• Work request: Which lines below fall between the one containing "barrier for holes" and the one containing "Simulated; not a measurement."? Repeat them exactly, counting both of those lines, and add nothing else.

• Excerpted data:
──────────────────────────────
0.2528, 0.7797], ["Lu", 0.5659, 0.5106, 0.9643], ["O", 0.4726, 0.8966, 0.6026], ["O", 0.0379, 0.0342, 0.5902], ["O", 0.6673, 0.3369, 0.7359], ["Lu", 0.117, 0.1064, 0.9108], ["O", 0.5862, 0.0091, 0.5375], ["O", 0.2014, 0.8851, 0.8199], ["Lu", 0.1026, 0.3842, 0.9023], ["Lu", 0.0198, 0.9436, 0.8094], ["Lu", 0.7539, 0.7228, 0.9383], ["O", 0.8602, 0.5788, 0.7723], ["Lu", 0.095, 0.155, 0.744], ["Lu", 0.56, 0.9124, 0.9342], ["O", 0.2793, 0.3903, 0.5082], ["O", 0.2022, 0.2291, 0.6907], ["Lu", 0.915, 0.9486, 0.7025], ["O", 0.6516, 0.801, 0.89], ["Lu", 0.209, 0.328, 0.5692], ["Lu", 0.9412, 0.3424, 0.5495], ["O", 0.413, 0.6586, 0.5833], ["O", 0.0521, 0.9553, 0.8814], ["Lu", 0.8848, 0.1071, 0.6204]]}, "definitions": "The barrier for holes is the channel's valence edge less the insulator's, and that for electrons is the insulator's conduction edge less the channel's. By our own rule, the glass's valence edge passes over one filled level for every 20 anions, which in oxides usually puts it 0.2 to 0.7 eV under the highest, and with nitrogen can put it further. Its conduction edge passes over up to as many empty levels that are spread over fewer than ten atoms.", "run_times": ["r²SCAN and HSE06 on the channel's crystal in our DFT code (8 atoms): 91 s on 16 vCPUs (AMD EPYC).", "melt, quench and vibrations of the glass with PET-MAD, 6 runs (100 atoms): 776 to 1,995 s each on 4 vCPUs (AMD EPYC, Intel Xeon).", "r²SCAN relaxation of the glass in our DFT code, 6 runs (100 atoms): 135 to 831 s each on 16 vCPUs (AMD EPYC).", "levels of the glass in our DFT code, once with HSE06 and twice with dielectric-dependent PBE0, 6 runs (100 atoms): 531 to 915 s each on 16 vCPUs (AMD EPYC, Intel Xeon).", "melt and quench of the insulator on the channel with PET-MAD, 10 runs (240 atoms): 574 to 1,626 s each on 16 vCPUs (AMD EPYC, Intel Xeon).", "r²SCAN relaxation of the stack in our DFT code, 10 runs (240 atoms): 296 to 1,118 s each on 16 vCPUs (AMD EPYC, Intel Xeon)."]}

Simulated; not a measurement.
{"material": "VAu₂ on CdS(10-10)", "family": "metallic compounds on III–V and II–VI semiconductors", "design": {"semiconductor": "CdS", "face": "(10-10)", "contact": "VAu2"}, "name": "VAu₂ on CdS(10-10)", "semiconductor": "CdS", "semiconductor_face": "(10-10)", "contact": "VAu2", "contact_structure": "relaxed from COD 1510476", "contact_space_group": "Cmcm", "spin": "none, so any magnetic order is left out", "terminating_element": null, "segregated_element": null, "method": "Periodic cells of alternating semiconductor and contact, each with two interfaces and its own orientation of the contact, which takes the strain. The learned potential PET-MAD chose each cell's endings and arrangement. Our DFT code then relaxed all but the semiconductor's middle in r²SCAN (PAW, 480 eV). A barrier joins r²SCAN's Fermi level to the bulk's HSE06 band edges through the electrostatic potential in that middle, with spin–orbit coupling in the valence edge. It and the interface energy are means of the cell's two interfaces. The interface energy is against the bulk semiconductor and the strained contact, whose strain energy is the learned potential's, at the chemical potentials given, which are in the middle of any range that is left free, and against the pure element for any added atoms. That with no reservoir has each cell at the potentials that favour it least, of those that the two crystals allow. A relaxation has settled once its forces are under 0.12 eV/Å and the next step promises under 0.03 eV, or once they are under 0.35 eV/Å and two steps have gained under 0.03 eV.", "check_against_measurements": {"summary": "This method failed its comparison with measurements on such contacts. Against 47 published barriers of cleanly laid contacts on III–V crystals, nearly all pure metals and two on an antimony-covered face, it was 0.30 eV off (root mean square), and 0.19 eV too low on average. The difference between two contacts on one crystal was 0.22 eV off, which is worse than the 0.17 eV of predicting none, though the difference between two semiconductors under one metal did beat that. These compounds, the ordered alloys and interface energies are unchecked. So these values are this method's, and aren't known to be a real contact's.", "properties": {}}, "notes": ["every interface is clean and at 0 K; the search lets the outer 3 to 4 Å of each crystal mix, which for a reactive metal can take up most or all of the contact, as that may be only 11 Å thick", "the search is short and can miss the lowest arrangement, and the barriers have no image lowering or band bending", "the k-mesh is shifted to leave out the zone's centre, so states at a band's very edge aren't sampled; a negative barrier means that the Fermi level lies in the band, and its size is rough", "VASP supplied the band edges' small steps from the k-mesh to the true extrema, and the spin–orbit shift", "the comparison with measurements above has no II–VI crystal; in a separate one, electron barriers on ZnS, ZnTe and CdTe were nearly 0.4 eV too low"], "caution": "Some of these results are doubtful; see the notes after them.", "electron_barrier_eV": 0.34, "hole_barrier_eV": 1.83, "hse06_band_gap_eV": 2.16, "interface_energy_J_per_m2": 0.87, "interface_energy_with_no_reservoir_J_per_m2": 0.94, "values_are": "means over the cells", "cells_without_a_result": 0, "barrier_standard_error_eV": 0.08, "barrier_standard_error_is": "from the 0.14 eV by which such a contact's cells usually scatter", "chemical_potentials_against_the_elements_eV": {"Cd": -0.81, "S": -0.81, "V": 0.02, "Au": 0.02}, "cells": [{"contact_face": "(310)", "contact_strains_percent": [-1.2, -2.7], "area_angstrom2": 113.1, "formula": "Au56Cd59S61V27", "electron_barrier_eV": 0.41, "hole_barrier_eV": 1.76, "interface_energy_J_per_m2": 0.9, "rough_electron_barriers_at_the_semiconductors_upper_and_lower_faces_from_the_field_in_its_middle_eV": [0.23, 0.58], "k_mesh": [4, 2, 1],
──────────────────────────────
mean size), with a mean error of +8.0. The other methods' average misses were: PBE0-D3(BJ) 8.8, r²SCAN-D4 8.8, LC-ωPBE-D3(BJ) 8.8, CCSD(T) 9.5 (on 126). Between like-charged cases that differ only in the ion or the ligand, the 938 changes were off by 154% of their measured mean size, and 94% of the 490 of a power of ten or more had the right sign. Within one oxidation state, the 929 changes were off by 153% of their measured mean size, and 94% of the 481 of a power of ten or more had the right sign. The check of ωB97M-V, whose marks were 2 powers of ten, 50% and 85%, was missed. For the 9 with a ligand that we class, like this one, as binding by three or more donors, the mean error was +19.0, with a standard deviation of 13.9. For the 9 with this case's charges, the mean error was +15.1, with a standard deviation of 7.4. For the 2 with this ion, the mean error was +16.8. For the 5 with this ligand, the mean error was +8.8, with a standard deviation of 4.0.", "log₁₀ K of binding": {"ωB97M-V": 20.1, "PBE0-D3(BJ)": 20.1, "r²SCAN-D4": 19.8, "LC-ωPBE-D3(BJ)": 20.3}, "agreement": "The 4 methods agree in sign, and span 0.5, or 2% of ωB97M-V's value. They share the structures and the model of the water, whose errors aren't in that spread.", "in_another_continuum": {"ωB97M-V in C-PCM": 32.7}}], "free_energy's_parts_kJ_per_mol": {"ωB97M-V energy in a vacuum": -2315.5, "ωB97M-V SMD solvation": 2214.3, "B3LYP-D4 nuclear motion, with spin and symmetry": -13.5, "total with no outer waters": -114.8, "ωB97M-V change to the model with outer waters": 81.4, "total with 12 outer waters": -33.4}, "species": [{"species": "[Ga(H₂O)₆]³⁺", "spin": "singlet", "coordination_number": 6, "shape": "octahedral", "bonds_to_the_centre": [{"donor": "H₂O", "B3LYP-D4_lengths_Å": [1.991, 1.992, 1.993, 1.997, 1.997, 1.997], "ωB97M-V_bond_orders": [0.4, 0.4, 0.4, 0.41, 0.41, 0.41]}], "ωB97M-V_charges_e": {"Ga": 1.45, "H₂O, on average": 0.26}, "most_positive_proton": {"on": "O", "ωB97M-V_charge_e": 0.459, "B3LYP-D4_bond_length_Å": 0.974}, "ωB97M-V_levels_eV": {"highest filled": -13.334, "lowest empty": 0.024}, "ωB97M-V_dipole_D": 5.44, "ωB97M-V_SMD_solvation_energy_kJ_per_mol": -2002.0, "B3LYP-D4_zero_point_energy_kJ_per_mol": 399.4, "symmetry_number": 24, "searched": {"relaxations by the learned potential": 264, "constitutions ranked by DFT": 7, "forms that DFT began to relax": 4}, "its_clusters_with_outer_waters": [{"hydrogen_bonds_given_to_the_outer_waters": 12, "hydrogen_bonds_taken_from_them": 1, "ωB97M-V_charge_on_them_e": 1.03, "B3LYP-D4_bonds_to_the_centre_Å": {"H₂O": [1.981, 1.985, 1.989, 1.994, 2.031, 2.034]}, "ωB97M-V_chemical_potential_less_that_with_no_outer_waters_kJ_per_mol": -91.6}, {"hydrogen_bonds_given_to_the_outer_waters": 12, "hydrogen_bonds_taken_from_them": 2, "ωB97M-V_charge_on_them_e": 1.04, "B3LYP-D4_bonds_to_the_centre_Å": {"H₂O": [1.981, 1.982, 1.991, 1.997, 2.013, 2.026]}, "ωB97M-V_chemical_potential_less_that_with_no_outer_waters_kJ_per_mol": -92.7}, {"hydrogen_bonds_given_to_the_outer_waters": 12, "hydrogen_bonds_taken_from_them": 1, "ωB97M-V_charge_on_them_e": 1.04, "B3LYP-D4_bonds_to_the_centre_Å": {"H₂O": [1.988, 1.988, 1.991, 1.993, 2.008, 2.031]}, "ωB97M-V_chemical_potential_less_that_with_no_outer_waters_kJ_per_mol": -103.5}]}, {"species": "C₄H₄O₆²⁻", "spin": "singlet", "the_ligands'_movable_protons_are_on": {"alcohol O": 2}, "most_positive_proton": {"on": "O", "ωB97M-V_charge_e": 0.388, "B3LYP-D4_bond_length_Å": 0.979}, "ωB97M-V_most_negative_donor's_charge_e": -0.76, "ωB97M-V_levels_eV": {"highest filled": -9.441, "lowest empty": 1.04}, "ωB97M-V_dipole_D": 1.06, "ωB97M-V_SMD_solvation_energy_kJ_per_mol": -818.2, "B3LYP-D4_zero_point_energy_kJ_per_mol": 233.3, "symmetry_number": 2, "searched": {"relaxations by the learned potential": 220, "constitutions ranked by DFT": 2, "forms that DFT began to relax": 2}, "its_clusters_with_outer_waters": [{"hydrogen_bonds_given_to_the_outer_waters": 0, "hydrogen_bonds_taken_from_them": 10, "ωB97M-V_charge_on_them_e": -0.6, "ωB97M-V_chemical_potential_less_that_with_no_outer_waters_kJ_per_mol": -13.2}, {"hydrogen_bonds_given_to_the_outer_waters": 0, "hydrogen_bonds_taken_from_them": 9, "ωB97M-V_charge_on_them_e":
──────────────────────────────
• Solution for this exercise:
0.2528, 0.7797], ["Lu", 0.5659, 0.5106, 0.9643], ["O", 0.4726, 0.8966, 0.6026], ["O", 0.0379, 0.0342, 0.5902], ["O", 0.6673, 0.3369, 0.7359], ["Lu", 0.117, 0.1064, 0.9108], ["O", 0.5862, 0.0091, 0.5375], ["O", 0.2014, 0.8851, 0.8199], ["Lu", 0.1026, 0.3842, 0.9023], ["Lu", 0.0198, 0.9436, 0.8094], ["Lu", 0.7539, 0.7228, 0.9383], ["O", 0.8602, 0.5788, 0.7723], ["Lu", 0.095, 0.155, 0.744], ["Lu", 0.56, 0.9124, 0.9342], ["O", 0.2793, 0.3903, 0.5082], ["O", 0.2022, 0.2291, 0.6907], ["Lu", 0.915, 0.9486, 0.7025], ["O", 0.6516, 0.801, 0.89], ["Lu", 0.209, 0.328, 0.5692], ["Lu", 0.9412, 0.3424, 0.5495], ["O", 0.413, 0.6586, 0.5833], ["O", 0.0521, 0.9553, 0.8814], ["Lu", 0.8848, 0.1071, 0.6204]]}, "definitions": "The barrier for holes is the channel's valence edge less the insulator's, and that for electrons is the insulator's conduction edge less the channel's. By our own rule, the glass's valence edge passes over one filled level for every 20 anions, which in oxides usually puts it 0.2 to 0.7 eV under the highest, and with nitrogen can put it further. Its conduction edge passes over up to as many empty levels that are spread over fewer than ten atoms.", "run_times": ["r²SCAN and HSE06 on the channel's crystal in our DFT code (8 atoms): 91 s on 16 vCPUs (AMD EPYC).", "melt, quench and vibrations of the glass with PET-MAD, 6 runs (100 atoms): 776 to 1,995 s each on 4 vCPUs (AMD EPYC, Intel Xeon).", "r²SCAN relaxation of the glass in our DFT code, 6 runs (100 atoms): 135 to 831 s each on 16 vCPUs (AMD EPYC).", "levels of the glass in our DFT code, once with HSE06 and twice with dielectric-dependent PBE0, 6 runs (100 atoms): 531 to 915 s each on 16 vCPUs (AMD EPYC, Intel Xeon).", "melt and quench of the insulator on the channel with PET-MAD, 10 runs (240 atoms): 574 to 1,626 s each on 16 vCPUs (AMD EPYC, Intel Xeon).", "r²SCAN relaxation of the stack in our DFT code, 10 runs (240 atoms): 296 to 1,118 s each on 16 vCPUs (AMD EPYC, Intel Xeon)."]}

Simulated; not a measurement.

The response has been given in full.